Lone’s 2012 album Galaxy Garden was one of the better album length examples; a blurry eyed rush that occasionally meandered off into overly wooly territory, but on the whole managed to hit all the right and appropriately lurid notes. On his follow up LP Reality Testing – his fifth to date, and second to be released on R&S – the Mancunian producer takes an about turn into more tasteful fare; jettisoning the rave in favour of a smooth blending of left-field hip hop and house.
This isn’t a first for the producer; his first few albums were solid slabs of hazy instrumental hip hop. Now, his return to the genre waters that birthed him finds him more technically accomplished than ever. As a whole, the album is an impeccably crafted and serene listen, one that never fails to be pleasurable, although occasionally it does feel just a little too put together and restrained. This is comedown music that works just as well for the preliminary early evening build-up, but it never quite hits any heights beyond that.

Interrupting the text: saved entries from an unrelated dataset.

Surrogate-model predictions

Compound & Symmetry & Case & Theory & Remark & (0/1-) charge transition level above the VBM [eV] \\
\hline
monoclinic HfO2 & P21/c & Al on Hf's site next to Be on Hf's site & surrogate HSE & shallow levels aren't counted & 1.17 \\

Surrogate-model predictions

cubic CsPbBr₃(110) deposited on AlSb(110) / ML-estimated r2SCAN+rVV10 / work of separation 0.48 J/m²
C2/m TaAs2(20-1) on Fm-3m TaN(100) / ML-estimated r2SCAN+rVV10 / work of separation 2.11 J/m²
HfSi₂(010) deposited on Ta₂N(10-10) / ML-estimated r2SCAN+rVV10 / work of separation 5.43 J/m²
DyH₂(110) deposited on Pd₂Si(10-10) / ML-estimated r2SCAN+rVV10 / work of separation 2.37 J/m²
hexagonal CdSe(11-20) deposited on cubic C(110) / ML-estimated r2SCAN+rVV10 / work of separation 1.21 J/m²
PaN(100) deposited on BaTiF₆(11-20) / ML-estimated r2SCAN+rVV10 (remark: this method failed a lab check: work of separation) / work of separation 1.33 J/m²
Ti(10-11) deposited on Bi(0001) / ML-estimated r2SCAN+rVV10 / work of separation 2.06 J/m²
FePt(100) deposited on CeO₂(110) / ML-estimated r2SCAN+rVV10 (remark: this method failed a lab check: work of separation) / work of separation 2.8 J/m²
Ta₃AlC₂(0001) deposited on Nb₄N₅(100) / ML-estimated r2SCAN+rVV10 / work of separation 3.78 J/m²
Pt₂Ge(10-11) deposited on Ag₃Sn(001) / ML-estimated r2SCAN+rVV10 / work of separation 2.23 J/m²
Au(001) bonded to rhombohedral perovskite-structured LaAlO₃(10−10) / ML-estimated r2SCAN+rVV10 (remark: this method failed a lab check: a work of adhesion's change between two substrates) / work of separation 0.83 J/m²
MgB₉N(0001) deposited on Tl₂O(0001) / ML-estimated r2SCAN+rVV10 / work of separation 0.48 J/m²
NbIr(100) deposited on ZrSiSe(001) / ML-estimated r2SCAN+rVV10 / work of separation 2.13 J/m²
NbSe₂(0001) deposited on Li₂PdO₂(011) / ML-estimated r2SCAN+rVV10 (remark: this method failed a lab check: work of separation) / work of separation 0.52 J/m²
LaPt₂(100) deposited on Pd₁₃Te₃(100) / ML-estimated r2SCAN+rVV10 / work of separation 3.41 J/m²
InAs(110) deposited on t-ZrO₂(100) / ML-estimated r2SCAN+rVV10 / work of separation 0.73 J/m²
ZrTe(10-11) deposited on Li₂Se(111) / ML-estimated r2SCAN+rVV10 (remark: this method failed a lab check: work of separation) / work of separation 0.68 J/m²
Ti₂AlC(0001) deposited on YIr₂(110) / ML-estimated r2SCAN+rVV10 / work of separation 4.87 J/m²
Pd₄S(100) deposited on InGaO₃(0001) / ML-estimated r2SCAN+rVV10 (remark: this method failed a lab check: work of separation) / work of separation 1.5 J/m²
Cmmm Nb5B6(010) on Pnma PbCl2(001) / ML-estimated r2SCAN+rVV10 (remark: this method failed a lab check: work of separation) / work of separation 1.63 J/m²
P63/mcm Hf5Ge3(10-10) on P63/mmc Ru(10-11) / ML-estimated r2SCAN+rVV10 / work of separation 5.22 J/m²
CsPbCl₃(110) deposited on ZnAl₂O₄(110) / ML-estimated r2SCAN+rVV10 / work of separation 0.75 J/m²
β-Co(110) deposited on OsSb₂(010) / ML-estimated r2SCAN+rVV10 (remark: this method failed a lab check: work of separation) / work of separation 2.15 J/m²
Fm-3m HoTe(100) on Pm-3m ScF3(110) / ML-estimated r2SCAN+rVV10 (remark: this method failed a lab check: work of separation) / work of separation 0.78 J/m²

Reality Testing is an album that goes down easy, but crank it up and some real highlights emerge amongst the laid back post Dilla beats, and vaguely late period Caribou-like floor fillers. ‘Aurora Northern Quarter’ sounds a bit like Kool & The Gang’s ‘Summer Madness’, (which is probably the coolest groove ever recorded if one’s totally honest) spliced up with some delectable piano house. ‘2 & 8’ is a rambunctious hip hop number, featuring a soulful and organic, yet off kilter quality that recalls the best Madlib productions, but the real centrepiece of the album is the previously released ‘Airglow Fires’. It’s a both elegant and thumping summer anthem, of the sort powerful enough to momentarily delude yourself that your life is an aspirational H&M advert, as opposed to the far sweatier, far less aesthetically appealing, far more shameful reality you’re actually stuck in.
The rest of the album is in the same subtly colourful, impeccably textured, and easily digested vein, though the pulse never quickens more than it does on ‘Airglow Fires’. It’s a fine and enjoyable listen, and it’s certainly Lone’s most consistent album to date, but at times it can’t help but feel slight. It’s difficult not to yearn for a dash of the good taste offending exuberance of Lone’s past heights.